▶ **What to work on**:
An exact copy of all the data is required.

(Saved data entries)
C1 Cu1 S2 V2 (P3m1, No. 156); PET-OMAD-S (machine-learned potential) (remark: without LO-TO splitting); highest Γ-point phonon frequency: 642 cm-1
Al1 Mo1 Ti1 (P63/mmc, No. 194); DFT-HSE06 (remark: without LO-TO splitting); highest Γ-point phonon frequency: 394 cm-1
C1 Si3 Ta8 (P-3m1, No. 164); DFT-HSE06; volume per atom: 16.6 A^3/atom
PbSnSSe (Cm); DFT (LDA); Voigt–Reuss–Hill shear modulus: 20.22 GPa; VRH Young's modulus: 51.78 GPa; Poisson's ratio (Voigt–Reuss–Hill average): 0.280; longitudinal wave velocity of the polycrystalline aggregate: 3.016 km/s; polycrystalline shear wave velocity: 1.666 km/s
Cr1 Ga2 (P6/mmm, No. 191); DFT-r2SCAN; calculated band gap E_g: 0.00 eV
Al5N2PAs2 (R3m); DFT-r2SCAN; lowest zone-center optical phonon frequency (negative if imaginary): 58.87 cm-1
Pb1 Te1 (P63/mmc, No. 194); GFN1-xTB (tight binding) (remark: without LO-TO splitting); highest Γ-point phonon frequency: 162 cm-1; vs lab value: Pb1 Te1 (Fm-3m): highest zone-centre phonon 31.7 cm⁻¹ (a transverse optical mode, at 300 K)
Ba2 O6 Ti1 Zr1 (Fm-3m, No. 225), +1.5% axial strain along [111] at fixed cross-section; DFT-r2SCAN; calculated band gap E_g: 2.73 eV; vs lab value: unstrained Ba2 O6 Ti1 Zr1 (alloy, Pm-3m): band gap 3.3 eV (diffuse reflectance)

▶ **Solution**:
C1 Cu1 S2 V2 (P3m1, No. 156); PET-OMAD-S (machine-learned potential) (remark: without LO-TO splitting); highest Γ-point phonon frequency: 642 cm-1
Al1 Mo1 Ti1 (P63/mmc, No. 194); DFT-HSE06 (remark: without LO-TO splitting); highest Γ-point phonon frequency: 394 cm-1
C1 Si3 Ta8 (P-3m1, No. 164); DFT-HSE06; volume per atom: 16.6 A^3/atom
PbSnSSe (Cm); DFT (LDA); Voigt–Reuss–Hill shear modulus: 20.22 GPa; VRH Young's modulus: 51.78 GPa; Poisson's ratio (Voigt–Reuss–Hill average): 0.280; longitudinal wave velocity of the polycrystalline aggregate: 3.016 km/s; polycrystalline shear wave velocity: 1.666 km/s
Cr1 Ga2 (P6/mmm, No. 191); DFT-r2SCAN; calculated band gap E_g: 0.00 eV
Al5N2PAs2 (R3m); DFT-r2SCAN; lowest zone-center optical phonon frequency (negative if imaginary): 58.87 cm-1
Pb1 Te1 (P63/mmc, No. 194); GFN1-xTB (tight binding) (remark: without LO-TO splitting); highest Γ-point phonon frequency: 162 cm-1; vs lab value: Pb1 Te1 (Fm-3m): highest zone-centre phonon 31.7 cm⁻¹ (a transverse optical mode, at 300 K)
Ba2 O6 Ti1 Zr1 (Fm-3m, No. 225), +1.5% axial strain along [111] at fixed cross-section; DFT-r2SCAN; calculated band gap E_g: 2.73 eV; vs lab value: unstrained Ba2 O6 Ti1 Zr1 (alloy, Pm-3m): band gap 3.3 eV (diffuse reflectance)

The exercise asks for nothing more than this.